One can be against political correctness without being conservative or objectivist.

Well, here’s an interesting little quote from Brad Bird, for those who still insist that there’s nothing more to the movie than meets the eye (The Gaspode, I’m looking at you):

He who hath eyes, let him see.

He who hath ears, let him hear.

Which argument, I hasten to point out, has been advanced by no one in this thread.

So my question to you spoke or anybody else is this.
When did it become a liberal idea to limit people?

If you think this is a conservative/Rand inspired theme you must think that liberals want to hold back the best the brightest so as not to hurt the feelings of those that are not as special.

It is not, of course. It is the caricature of liberal ideas often offered up by objectivists. It is the caricature of liberal ideas offered by Rand in The Fountainhead and Atlas Shrugged.

A better term might be straw man. The idea that liberal ideas put limits on individual achievement is the standard straw man employed by Rand and the objectivists.

Which is one of the things that makes me think Bird’s point of view is informed by objectivism.
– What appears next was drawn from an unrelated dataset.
16.801], [0.09, 1.39, 16.958], [2.114, 4.766, 16.95], [-2.205, 7.914, 16.936], [-1.803, 2.633, 17.086], [-4.375, 4.849, 16.963], [-0.416, 6.522, 17.047], [-4.704, 11.863, 17.493], [-4.218, 7.36, 17.975], [0.269, 4.096, 18.019], [0.131, 9.057, 18.022], [-2.782, 9.913, 18.095], [-2.433, 5.037, 18.271], [-6.914, 8.236, 18.167], [1.865, 6.653, 18.407], [2.586, 4.292, 19.408], [-1.857, 7.537, 19.308], [-0.402, 1.687, 19.357], [-5.041, 5.014, 19.298], [-4.595, 9.255, 19.356], [-0.149, 6.041, 19.4], [-6.953, 6.202, 19.199], [-2.393, 2.911, 19.357], [1.122, 3.026, 20.566], [-3.434, 6.265, 20.46], [3.225, 6.292, 20.566], [-1.172, 9.478, 20.443], [-5.388, 7.425, 20.521], [-0.85, 4.19, 20.547], [-3.964, 11.311, 20.321], [0.538, 8.007, 20.511], [-7.834, 7.295, 21.64], [-3.458, 4.188, 21.485], [1.318, 5.642, 21.61], [-3.21, 8.86, 21.401], [-6.174, 5.01, 21.831], [-1.678, 1.906, 21.908], [-5.897, 9.736, 21.946], [-1.625, 6.485, 21.949], [3.698, 5.909, 22.976], [-0.85, 8.919, 22.809], [0.496, 3.285, 22.88], [-4.182, 6.232, 23.199], [-3.652, 10.716, 22.788], [0.901, 7.547, 22.968], [-5.922, 7.656, 22.928], [-1.484, 4.384, 22.923], [2.122, 4.563, 24.025], [-2.395, 7.607, 24.013], [-0.01, 1.418, 24.122], [-5.293, 4.415, 24.261], [-4.235, 8.912, 24.031], [0.13, 5.699, 24.098], [-7.156, 6.055, 24.233], [-3.138, 3.351, 24.085]]}}], "notes_on_the_results": {"notes": ["at electron barriers under 0.14 eV the Fermi level is inside r²SCAN's own conduction band, whose electrons may hold the barrier up", "the search could add or remove atoms at the chemical potentials given, as if from a reservoir, and the interface energy includes what that gained; had the two crystals been their only source, with pure elements left over or the alloy's proportions shifted, the same cells would give 1.30 J/m², or less if those elements reacted in turn"]}, "run_times": ["structure search with the learned potential PET-MAD, 2 runs (159 to 164 atoms): 1,321 to 1,442 s each on 16 vCPUs (AMD EPYC).", "r²SCAN relaxation in our DFT code, 2 runs (159 to 164 atoms): 877 to 1,490 s each on 16 vCPUs (AMD EPYC, Intel Xeon).", "r²SCAN single point in our DFT code (164 atoms): 231 s on 60 vCPUs (AMD EPYC).", "r²SCAN single point in our DFT code (159 atoms): 437 s on 16 vCPUs (AMD EPYC)."]}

I’ve read this thread and I don’t remember anyone making this argument. Can you point it out to me?

Which is bullstuff, pure and simple – historically, it’s conservativism that advocates holding people back:

“What makes you think negros can play basketball?”
“It’s a scientific fact that women don’t have the intellectual capacity needed to vote.”
“Who needs integration? Let their kids go to their schools, and our kids will go to ours.”
“No, Sally, girls can’t be astronauts or doctors.”
“How can a gay couple adopt kids? Everyone knows children are better off in homes with a mother and a father.”

So, say I watch a movie that disparages pedophiles.

I come out of the movie and I say, “Obviously the writer is a fundamentalist Christian.”

Since the movie never mentions religion at all, you ask why I came to that conclusion.

I say, “Because they are attacking the Catholic Church.”

You are confused, and I explain that fundamentalists “employ a standard straw man in which the RCC is pro-pedophilia.”

Would you understand why I came to the conclusion that the writer was an anti-Catholic fundamentalist Christian? Somehow, I doubt you would. You’d want more evidence. And that’s where I am with your OP. There are simpler explanations for everything you’ve mentioned. Easy explanations. Explanations that make the movie make sense for the majority of its audience. Explanations that don’t require leaps of logic or knowlege of persons or philosophies that are fairly obscure for the majority of the US population. I would like those explantions debunked before I search for something more complex. That’s all.

As I said in my early post, is Bird promoting the caricature, or is he caricaturing the caricature?

Again, is this pro-objectivism or anti-PC?

Kudos to you, **spoke- **, for bringing up an interesting topic. And I’d like to know what you think of my take on Syndrome’s name.

Well, let’s see…

And of course, rjung started his own thread to argue that the movie had no political message of any sort. And then over in this thread rjung had this to say:

Back in this thread:

jsgoddess, in response to your last post I again point to the Atlas imagery in the film as a pointed reference to Atlas Shrugged. The Randian themes are combined with a Randian visual reference.

rjung, I agree with you that Rand’s ideas are so much bunk. I agree with you that her straw man is ridiculous. But I think Brad Bird disagrees with us.

Just1Lurk, I think that last quote from Bird suggests that he is endorsing these ideas, not lampooning them.

And today’s magic word, spoke- is “political.” Nobody is buying your hare-brained political interpretation. That’s not at all the same as saying there are no deeper meanings to the film at all.